If possible I would ask around for info about basic elk travels, are they feeding in certain park or bedding in a certain bowl. Are their daily travels predictable? Will that help me determine the likely travel directions and such. Often times you know they are feeding on Ted Turners ranch at night and headed up the mountain just before daylight to bedding areas. Where is this wallow in comparison to the ranch and bedding what time will they be passing, what will the thermals be doing. I just need to spend some time gathering data and info.
Then I would go tromping in there and mess it all up.
I hear wallows always have unstable winds.... so I guess I’d sit between the wallow and bedding area and squeeze my hoochie momma every twenty minutes.
Bring three ozonics, scentblocker clothing underneath my HECS suit, coat the area with Evercalm. Sit and wait and kill the bull when he comes up to me to let me pet him.
I'd do the same as wyobullshooter. Maybe I can kill a good bull in the morning but I'll post up near a wallow midday or afternoons if conditions allow.
Looking at the time stamps, seems like most of the visits are after 7:30 p.m. Where Brad is, the thermal will most likely be dropping by then, maybe pretty hard. Before 6 pm the wind will be going every-which-way but that spot is fairly level so with a high treestand and rising afternoon thermal you should be fairly safe if it's not too close to bedding. But if they're coming in on the down-thermal side at 7:30, you'll get busted and may have no idea. They just stop coming in.
I think I would hunt the area on the ground in the evening in good wind/thermal, try to call/decoy a bull with a good escape route if it doesn't work, and leave that waterhole alone.
Would sitting as far away as possible , with in view at a cross prevailing wind position. Move in quick when elk is rolling in wallow
Will that work???
Although , being from Pa. my first thought is to climb a tree :)))
Can you hear the trucks driving on the road from that spot? ;)
Man I'd love to play, but I have never hunted elk in the mountains. Being new to it there would just be way too many questions that I can't answer with info given. How many elk have I seen so far in the hunt? What quality of bulls have I seen so far? What kind of sign have I seen elsewhere? How many days do I have left? What is the forecast like for the upcoming days? What is the surrounding area look like? What is on the other side of the camera? How far away is bedding? Food? Have the animals been vocal? Has my calling been successful? Is there human sign around other wallows but not this one? Have I even found any other wallows? Were THEY active? The more I think the more I want to know.

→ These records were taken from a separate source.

Computed values

With rigid-ion Morse (force field), we obtain for the (100) face of θ-Al2O3 (11.4 Å film) a surface energy per unit area of 1.7 J/m2. In experiments on Al2O3 (phase not stated), the mean surface energy is 0.905 J/m² (face).
With DFT-PBEsol, we obtain for the (001) surface of CoTa2O6 in P42/mnm (18.0 Å film) a surface energy per unit area of 2.3 J/m2.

Calculated properties

| Crystal | Symmetry | Case | Method | Remark | Result |
|---|---|---|---|---|---|
| pristine C54 TiSi₂(001) | - | surface Si atom (bonded to Si and 4 Ti, and to Hf of the adsorbate; level with the adsorbate-free surface's top heavy atom; one of 2 alike) beside intact adsorbed HfI4, adsorbed at a surface density of 0.64 × 10¹⁴ per cm² | r²SCAN on r²SCAN+rVV10 geometries | the thin slab distorts; the surface is metastable, as it has a lower form | Bader charge of Si (ground state) -0.67 e; Bader charge of Si (with the core hole, counting its charge) -1.18 e |
| 4H-SiC(0001), with one OH on each top Si atom | - | Si atom (in C3H9Si; bonded to 3 C, and to O of the surface) of the adsorbed product of the step O-H* + SiMe3(NMe2) → O-SiMe3* + HNMe2, coverage 1.02 per nm² | r²SCAN on r²SCAN+rVV10 geometries | an idealized termination; the product may have lower forms | Bader charge of Si (ground state) 2.91 e; Bader charge of Si (with the core hole, counting its charge) 2.19 e; adsorbate's gain of Bader electrons with the core hole (which overstates the charge transfer) 0.22 |
| pristine TiN (100) facet | - | Si atom (bonded to 3 C and Cl) of intact adsorbed SiMe3Cl, adsorbed at a surface density of 0.86 × 10¹⁴ per cm² | r²SCAN on r²SCAN+rVV10 geometries | at best metastable, as a reacted form is lower; the hole is probably overscreened in this small cell | Bader charge of Si (with the core hole, counting its charge) 1.74 e; adsorbate's gain of Bader electrons with the core hole (which overstates the charge transfer) 0.77 |
| α-cristobalite SiO2(101) with 4.9 Si-H per nm² | - | surface Si atom (bonded to H and 3 O; level with the surface's top heavy atom; one of 4 alike) | r²SCAN on r²SCAN+rVV10 geometries | - | Bader charge of Si (ground state) 3.10 e; Bader charge of Si (with the core hole, counting its charge) 3.06 e |
| adsorbate-free Ir(111) | - | Si atom (bonded to N and 3 C) of intact adsorbed SiMe3(NMe2), adsorbed at a surface density of 0.98 × 10¹⁴ per cm² | r²SCAN on r²SCAN+rVV10 geometries | - | Bader charge of Si (ground state) 2.83 e; Bader charge of Si (with the core hole, counting its charge) 2.03 e; adsorbate's gain of Bader electrons with the core hole (which overstates the charge transfer) 0.39 |
| pristine RuAl (110) facet | - | Si atom (bonded to N and 3 C) of intact adsorbed SiMe3(NMe2), adsorbed at a surface density of 1.00 × 10¹⁴ per cm² | r²SCAN on r²SCAN+rVV10 geometries | the hole is probably overscreened in this small cell | Bader charge of Si (with the core hole, counting its charge) 2.02 e; adsorbate's gain of Bader electrons with the core hole (which overstates the charge transfer) 0.40 |
| adsorbate-free W(110) | - | Si atom (in C6H15O3Si; bonded to 3 O, and to W of the surface) of reacted Si(OEt)4 (split into C6H15O3Si (on W) and C2H5O (on W)), adsorbed at a surface density of 0.88 × 10¹⁴ per cm² | r²SCAN on r²SCAN+rVV10 geometries | other products may be lower | Bader charge of Si (ground state) 1.94 e; Bader charge of Si (with the core hole, counting its charge) 1.74 e; adsorbate's gain of Bader electrons with the core hole (which overstates the charge transfer) 0.96 |
| bare Si(100) p(2×2) surface with tilted dimers | - | surface Si atom (bonded to 3 Si, and to Mo of the adsorbate; 0.3 Å below the adsorbate-free surface's top heavy atom) beside the adsorbed product of the step MoO2Cl2 → MoO2Cl* + Cl*, adsorbed at a surface density of 0.85 × 10¹⁴ per cm² | r²SCAN on r²SCAN+rVV10 geometries | the product may have lower forms; less sure, as electrons probably drifted into a level that the hole pulls down | Bader charge of Si (with the core hole, counting its charge) -1.18 e |
| clean β-Si₃N₄(101̄0) surface | - | surface Si atom (bonded to 4 N; 0.6 Å below the surface's top heavy atom; one of 3 alike) | r²SCAN on r²SCAN+rVV10 geometries | - | Bader charge of Si (ground state) 2.99 e; Bader charge of Si (with the core hole, counting its charge) 2.78 e |
| pristine AlN (101̄0) facet | - | Si atom (in C3H9Si; bonded to 3 C, and to N of the surface) of reacted SiMe4 (split into C3H9Si (on Al and N) and CH3 (on Al)), adsorbed at a surface density of 1.08 × 10¹⁴ per cm² | r²SCAN on r²SCAN+rVV10 geometries | other products may be lower | Bader charge of Si (ground state) 2.83 e; Bader charge of Si (with the core hole, counting its charge) 2.05 e; adsorbate's gain of Bader electrons with the core hole (which overstates the charge transfer) 0.38 |
| MoN | Pnma | Si migration by the vacancy mechanism, on Mo's site, paired with a vacancy of Mo, axes b < c < a | r2SCAN | a structure wasn't relaxed in its final electronic state | Bader charge of Si (in the lowest state) 3.04 e; magnetic moment of Si (in the lowest state) 0.0 μB; relaxation volume (in the lowest state) -3.3 Å³; shortest Si-N distance (in the lowest state) 1.67 Å |
| clean (010) face of orthorhombic NiSi (Pnma, shortest axis b) | - | surface Si atom (bonded to 6 Ni and Si; 1.7 Å below the surface's top heavy atom; one of 8 alike) | r²SCAN on r²SCAN+rVV10 geometries | the thin slab distorts; the surface is metastable, as it has a lower form | Bader charge of Si (ground state) 0.82 e; Bader charge of Si (with the core hole, counting its charge) -0.22 e; range of the initial-state Si 2p3/2 shifts over the like atoms (highest less lowest) 0.10 eV |
| gallium arsenide | - | O_As–Si_As center, charge 0, atom: Si with 4 Ga at 2.34 to 2.40 Å, part of the defect | r2SCAN | - | Bader charge of Si (ground state) -0.08 e |
| clean, dimerized Si₀.₅Ge₀.₅(100) with p(2x2) dimer buckling | - | surface Si atom (bonded to 3 Ge, and to Cl of the adsorbate; 0.5 Å below the adsorbate-free surface's top heavy atom) beside reacted SiHCl3 (split into Cl2HSi (on Ge) and Cl (on Si)), adsorbed at a surface density of 0.82 × 10¹⁴ per cm² | r²SCAN on r²SCAN+rVV10 geometries | one random arrangement of the alloy; other products may be lower | Bader charge of Si (ground state) 0.93 e; Bader charge of Si (with the core hole, counting its charge) 0.11 e |
| bare a-InGaZnO₄ surface | - | Si atom (in C2H8NSi; bonded to 2 H and N, and to O of the surface) of reacted SiH3(NMe2) (split into C2H8NSi (on O and Zn) and H (on Ga)), adsorbed at a surface density of 0.86 × 10¹⁴ per cm² | r²SCAN on r²SCAN+rVV10 geometries | one small patch, and a learned potential made the glass; other products may be lower | Bader charge of Si (ground state) 2.88 e; Bader charge of Si (with the core hole, counting its charge) 2.41 e; adsorbate's gain of Bader electrons with the core hole (which overstates the charge transfer) 0.32 |
| hydroxylated monoclinic ZrO2(-111), with 4.5 bridging OH per nm² | - | Si atom (in C3H9Si; bonded to 3 C, and to O of the surface) of reacted SiMe3Cl (split into C3H9Si (on O) and Cl (on Zr)), coverage 0.75 per nm² | r²SCAN on r²SCAN+rVV10 geometries | other products may be lower | Bader charge of Si (ground state) 2.89 e; Bader charge of Si (with the core hole, counting its charge) 2.14 e; adsorbate's gain of Bader electrons with the core hole (which overstates the charge transfer) 0.23 |
| Si2N2O | Cmc21 | O on N's site, charge +1, atom: Si with 2 O at 1.60 to 1.80 Å and 2 N at 1.69 Å, 1.8 Å from the defect | r2SCAN | - | Bader charge of Si (ground state) 3.14 e; change in the Bader charge of Si (from the perfect crystal) 0.01 e |
| adsorbate-free wurtzite-type ZnO(101̄0) | - | Si atom (in C3H9Si; bonded to 3 C, and to O of the surface) of the adsorbed product of the step SiMe3(NMe2) → SiMe3* + NMe2*, adsorbed at a surface density of 0.75 × 10¹⁴ per cm² | r²SCAN on r²SCAN+rVV10 geometries | the product may have lower forms | Bader charge of Si (ground state) 2.87 e; Bader charge of Si (with the core hole, counting its charge) 2.10 e; adsorbate's gain of Bader electrons with the core hole (which overstates the charge transfer) 0.28 |
| copper dialuminide | I4/mcm | Si_Al | r2SCAN | - | Bader charge of Si -0.68 e; magnetic moment of Si 0.0 μB; relaxation volume -1.7 Å³; shortest Si-Cu distance 2.51 Å; shortest Si-Al distance 2.57 Å |
| adsorbate-free Ru(0001) | - | Si atom (in C3H7Cl2Si; bonded to C and 2 Cl, and to Ru of the surface) of reacted Si(nPr)Cl3 (split into C3H7Cl2Si (on Ru) and Cl (on Ru)), adsorbed at a surface density of 0.99 × 10¹⁴ per cm² | r²SCAN on r²SCAN+rVV10 geometries | other products may be lower | Bader charge of Si (ground state) 1.99 e; Bader charge of Si (with the core hole, counting its charge) 1.07 e; adsorbate's gain of Bader electrons with the core hole (which overstates the charge transfer) 1.14 |
| interstitial Si in amorphous Ta₄N | - | geometry-optimized from the largest cavities, site average | r2SCAN | a learned potential made the glass | Bader charge of Si (at rest) -1.09 e; Bader volume of Si (at rest) 16.8 Å³; magnetic moment of Si (at rest) 0.0 μB; distance from Si to its nearest atom (at rest) 2.40 Å |
| pristine NiAl (110) facet | - | Si atom (in H7NSi3; bonded to 3 H and N) of reacted trisilylamine (split into H7NSi3 (on Al and Ni) and 2 × H (on Ni)), adsorbed at a surface density of 1.08 × 10¹⁴ per cm² | r²SCAN on r²SCAN+rVV10 geometries | other products may be lower | Bader charge of Si (ground state) 2.71 e; Bader charge of Si (with the core hole, counting its charge) 1.94 e; adsorbate's gain of Bader electrons with the core hole (which overstates the charge transfer) 0.73 |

Sometimes a simple decision seems like a simple decision but there's so much more that has already taken place that plays into it. Maybe I sound like a cop-out but so much of what has happened thus far would really play into how I'd deal with a wallow situation.
No idea but I'm going to be following.
The wallow is quite way from anywhere. The pic of the wallow was taken Sept 27. And as you see there was a lot of elk activity 3 weeks prior.
We were probably too late in the season for the wallow to be a decent attractant.
Also, the bull were all cowed up by that time too.
IMO If you have a consistent yearly wallow, hunt it early season.
If all you had on pics was what your are showing (i.e. 3 bulls in 3 days), not enough activity for me. Only waterholes we hunt are the ones way up (at least a third from the top) so you have time when thermals change, but only hunt them if lots of fresh sign and you know elk are in the area.